Sarah: We did fine, everything was fine. We were on round 3 of the show, the last one of the night, and our scene was ending. It was almost over. But then it wasn’t. The music for our scene kept playing. The first few seconds, I think, were the most terrifying. I was bent over Riese-Root sobbing over her dead body and the music just. kept. playing. So I kept crying. I think Riese came back to life, to whisper “what the fuck” to me. I think we did this for about … the longest 30 seconds of my life.

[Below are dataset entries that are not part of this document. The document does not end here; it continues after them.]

{"formula": "La2Ca2Se5", "sg": "Pnma, no. 62", "case": "(100) surface, from the bulk band edges", "xc": "ML-DFT-HSE06", "valence band maximum below the vacuum level [eV]": 5.3}
{"formula": "Zn2TaN3", "sg": "C2/c, no. 15", "case": "(010) surface, from the bulk band edges", "xc": "ML-DFT-HSE06", "valence band maximum below the vacuum level [eV]": 5.4}
{"formula": "Sr3Bi2Se3S3", "sg": "R3", "case": "(01-15) surface, from the bulk band edges", "xc": "ML-r2SCAN+rVV10", "valence band maximum below the vacuum level [eV]": 5.0}
{"formula": "Ca5NiO6", "sg": "C2/m, no. 12", "case": "(131) surface, from the bulk band edges", "xc": "ML-DFT-HSE06", "valence band maximum below the vacuum level [eV]": 4.9}
{"formula": "Mg2MnWN4", "sg": "P21, no. 4", "case": "(100) surface, from the bulk band edges", "xc": "ML-DFT-r2SCAN", "valence band maximum below the vacuum level [eV]": 3.9}
{"formula": "Lu3SnB2H2O7F", "sg": "P31m, no. 157", "case": "(10-10) surface, from the bulk band edges", "xc": "ML-DFT-HSE06", "valence band maximum below the vacuum level [eV]": 6.0}
{"formula": "NpH3", "sg": "P63/mmc, no. 194", "case": "(10-12) surface, from the bulk band edges", "xc": "ML-DFT-HSE06", "valence band maximum below the vacuum level [eV]": 4.4}
{"formula": "Ba2V2W2O11", "sg": "P21/m, no. 11", "case": "(100) surface, from the bulk band edges", "xc": "ML-DFT-HSE06", "valence band maximum below the vacuum level [eV]": 4.5}
{"formula": "WS3", "sg": "Pnn2, no. 34", "case": "(100) surface, from the bulk band edges", "xc": "ML-r2SCAN+rVV10", "valence band maximum below the vacuum level [eV]": 5.5}
{"formula": "MgGe2Se5", "sg": "Pnma, no. 62", "case": "(001) surface, from the bulk band edges", "xc": "ML-DFT-HSE06", "valence band maximum below the vacuum level [eV]": 6.3}
{"formula": "Sr3GaS4Br", "sg": "Pnma, no. 62", "case": "(001) surface, from the bulk band edges", "xc": "ML-DFT-HSE06", "valence band maximum below the vacuum level [eV]": 5.3}
{"formula": "double perovskite Sr2HoRuO6", "case": "(010) surface, from the bulk band edges", "xc": "ML-DFT-HSE06", "remark": "4f levels left out", "valence band maximum below the vacuum level [eV]": 6.5}
{"formula": "Sr2GeS4", "sg": "Pnma, no. 62", "case": "(001) surface, from the bulk band edges", "xc": "ML-r2SCAN+rVV10", "valence band maximum below the vacuum level [eV]": 5.3}
{"formula": "AlWO4", "sg": "Cmmm, no. 65", "case": "(010) surface, from the bulk band edges", "xc": "ML-r2SCAN+U", "valence band maximum below the vacuum level [eV]": 6.6}
{"formula": "TiGe2O6", "sg": "C2/c", "case": "(100) surface, from the bulk band edges", "xc": "ML-DFT-r2SCAN", "valence band maximum below the vacuum level [eV]": 8.4}
{"formula": "AgTa3O8", "sg": "Ibam, no. 72", "case": "(011) surface, from the bulk band edges", "xc": "ML-DFT-HSE06", "valence band maximum below the vacuum level [eV]": 8.2}
{"formula": "BiVO4", "sg": "I41/a, no. 88", "case": "(112) surface, from the bulk band edges", "xc": "ML-DFT-HSE06", "valence band maximum below the vacuum level [eV]": 7.8}
{"formula": "Sb4Se5S", "sg": "P21/c", "case": "(100) surface, from the bulk band edges", "xc": "ML-DFT-HSE06", "valence band maximum below the vacuum level [eV]": 5.5}
{"formula": "Pd2As2O7", "sg": "C2/m, no. 12", "case": "(010) surface, from the bulk band edges", "xc": "ML-DFT-HSE06", "valence band maximum below the vacuum level [eV]": 7.4}
{"formula": "Sr2Si", "sg": "Pnma", "case": "(100) surface, from the bulk band edges", "xc": "ML-DFT-HSE06", "valence band maximum below the vacuum level [eV]": 2.3}
{"formula": "Ag6CoS4", "sg": "P2/m, no. 10", "case": "(001) surface, from the bulk band edges", "xc": "ML-DFT-HSE06", "valence band maximum below the vacuum level [eV]": 5.7}
{"formula": "Cs2ReN3", "sg": "Cc, no. 9", "case": "(010) surface, from the bulk band edges", "xc": "ML-DFT-r2SCAN", "valence band maximum below the vacuum level [eV]": 2.9}
{"formula": "Zr3GeO8", "sg": "P-43m", "case": "(110) surface, from the bulk band edges", "xc": "ML-DFT-r2SCAN", "valence band maximum below the vacuum level [eV]": 6.9}
{"formula": "C2O2N2Br2", "sg": "P21/c, no. 14", "case": "(11-3) surface, from the bulk band edges", "xc": "ML-DFT-r2SCAN", "valence band maximum below the vacuum level [eV]": 6.9}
According to ML-r²SCAN+rVV10, CuAlSiTe4 in I-4 (for T = 300 K) has a percentage contribution of four-phonon processes to the scattering of heat-carrying phonons of 8.8.
According to ML-r²SCAN, Li5LaSe4 in Pmmn (for T = 300 K) has a percentage contribution of four-phonon processes to the scattering of heat-carrying phonons of 12.4.
According to ML-r²SCAN+U, Ca2Fe2S5 in Pnma (for T = 300 K) has a percentage contribution of four-phonon processes to the scattering of heat-carrying phonons of 8.4.
According to ML-r²SCAN, Na2PdO2 in Immm (for T = 300 K) has a percentage contribution of four-phonon processes to the scattering of heat-carrying phonons of 11.9.
At the ML-r²SCAN level, NaYSiSe4 in P21 (at 300 K) shows a percentage contribution of four-phonon processes to the scattering of heat-carrying phonons of 16.0.
According to ML-r²SCAN+rVV10, ordered ZnTe0.2Se0.8 in I-4 (for T = 300 K) has a percentage contribution of four-phonon processes to the scattering of heat-carrying phonons of 13.2.
According to ML-r²SCAN+rVV10, Sn3CaS4 in P4/mmm (for T = 300 K) has a percentage contribution of four-phonon processes to the scattering of heat-carrying phonons of 21.3.
According to ML-r²SCAN+U, ordered Ca0.25Sr0.75O in Pm-3n (for T = 300 K) has a percentage contribution of four-phonon processes to the scattering of heat-carrying phonons of 15.9.
At the ML-r²SCAN level, BaSnOsO6 in P-31c (for T = 300 K) shows a percentage contribution of four-phonon processes to the scattering of heat-carrying phonons of 6.6.
According to ML-r²SCAN, SrZnS2 in Cmc21 (for T = 300 K) has a percentage contribution of four-phonon processes to the scattering of heat-carrying phonons of 13.0.
At the ML-r²SCAN+rVV10 level, AgIn2AsTe2 in Cmc21 (for T = 300 K) shows a percentage contribution of four-phonon processes to the scattering of heat-carrying phonons of 29.8.
At the ML-r²SCAN+rVV10 level, RbEuAsS3 in P21/c (for T = 300 K) shows a percentage contribution of four-phonon processes to the scattering of heat-carrying phonons of 15.0.
According to ML-r²SCAN+U, SrFeH2F4 in Cm (at 300 K) has a percentage contribution of four-phonon processes to the scattering of heat-carrying phonons of 19.6.
At the ML-r²SCAN+U level, RhIn2ClO6 in R3 (for T = 300 K) shows a percentage contribution of four-phonon processes to the scattering of heat-carrying phonons of 6.5.
According to ML-r²SCAN+rVV10, Ca3Zn3Te2O4 in P-3m1 (for T = 300 K) has a percentage contribution of four-phonon processes to the scattering of heat-carrying phonons of 9.0.
At the ML-r²SCAN+U level, Tl2Os6VCl18 in R-3 (for T = 300 K) shows a percentage contribution of four-phonon processes to the scattering of heat-carrying phonons of 17.3.
At the ML-r²SCAN+rVV10 level, MnNCl in R-3m (for T = 300 K) shows a percentage contribution of four-phonon processes to the scattering of heat-carrying phonons of 4.90.
According to ML-r²SCAN, Sr2WS5 in C2 (for T = 300 K) has a percentage contribution of four-phonon processes to the scattering of heat-carrying phonons of 12.8.
According to ML-r²SCAN+rVV10, Na3VGa3AsSe7 in P63/m (for T = 300 K) has a percentage contribution of four-phonon processes to the scattering of heat-carrying phonons of 18.4.
At the ML-r²SCAN+U level, Sr2FeAuO6 in C2/m (for T = 300 K) shows a percentage contribution of four-phonon processes to the scattering of heat-carrying phonons of 15.3.
At the ML-r²SCAN level, CaMg3(P2O7)2 in P21/c (for T = 300 K) shows a percentage contribution of four-phonon processes to the scattering of heat-carrying phonons of 7.7.
According to ML-r²SCAN, NbAg3Mo6Ir2O24 in C2/c (for T = 300 K) has a percentage contribution of four-phonon processes to the scattering of heat-carrying phonons of 15.5.
According to ML-r²SCAN, Li2VO2(PO4) in Pna21 (at 300 K) has a percentage contribution of four-phonon processes to the scattering of heat-carrying phonons of 13.5.
According to ML-r²SCAN, cesium metaarsenite in I41/a (for T = 300 K) has a percentage contribution of four-phonon processes to the scattering of heat-carrying phonons of 20.6.
At the ML-r²SCAN+U+rVV10 level, LaO2 in P63mc (for T = 300 K) shows a percentage contribution of four-phonon processes to the scattering of heat-carrying phonons of 9.1.
According to ML-r²SCAN, Rb2LiAsO4 in Cmc21 (for T = 300 K) has a percentage contribution of four-phonon processes to the scattering of heat-carrying phonons of 22.6.
At the ML-r²SCAN+U level, SbMnO3 in C2/c (for T = 300 K) shows a percentage contribution of four-phonon processes to the scattering of heat-carrying phonons of 8.7.
At the ML-r²SCAN level, KLiS in P4/nmm (at 300 K) shows a percentage contribution of four-phonon processes to the scattering of heat-carrying phonons of 12.5.
According to ML-r²SCAN+rVV10, Li2SnCl6 in P-31m (for T = 300 K) has a percentage contribution of four-phonon processes to the scattering of heat-carrying phonons of 11.4.
At the ML-r²SCAN level, KNd2NbO6 in P21/c (for T = 300 K) shows a percentage contribution of four-phonon processes to the scattering of heat-carrying phonons of 7.5.
At the ML-r²SCAN level, Mg2Ca(BO3)2 in C2/m (at 300 K) shows a percentage contribution of four-phonon processes to the scattering of heat-carrying phonons of 11.8.
According to ML-r²SCAN, Li3V3MoO11 in P-1 (for T = 300 K) has a percentage contribution of four-phonon processes to the scattering of heat-carrying phonons of 12.3.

For this scene, Emily’s just skipping along til she finds a dead Sara Harvey in a bathtub, but she doesn’t really give a shit. She’s just trying to find Maya! The music switches from the PLL theme song to some creepy carnival shit about 20 seconds in, because PLL loves creepy carnivals.

Yvonne: I looked really concerned while looking at my phone because that’s what they do in PLL half the time. And I got to fake make out with Sam who played Maya, RIP. And Liz was Sarah Harvey because they’re twins. They look so much alike! Liz made a tub out of cardboard and when it came to our scene she was dead in the tub and it was so believable. It’s a shame it was super dark that I don’t think campers appreciated it as much as I did. It was so on point.


When the track begins, a Ghostbuster does Bill’s part, and shoots Queen Sophie Ann. I have to say that Sadie really stole the show here, lip-syncing like a true pro. As soon as Sophie-Ann dies, the track hops to the True Blood theme, and the spotlight travels to Alaina, dressed as vampire Tara, who is whipping Dax, played by El Sanchez, who had run cross-gym during the other scenes to be Tara’s bitch.

Stef: Once the hayride moved on, I had the thrilling task of running around the back of the campers to bring the smoke machine to Sadie, which was a lot of fun to do drunk and in heels in the dark. My ex-wife Sadie looked amazing as my current wife Evan Rachel Wood in True Blood (a television show I have never seen) and she continued to wear that wig for a lot of the rest of camp.

Alaina, “Tara / True Blood”: Did I spend every single time my lights came up giggling because I played Tara (of the True Blood variety) being a dominatrix? Yes.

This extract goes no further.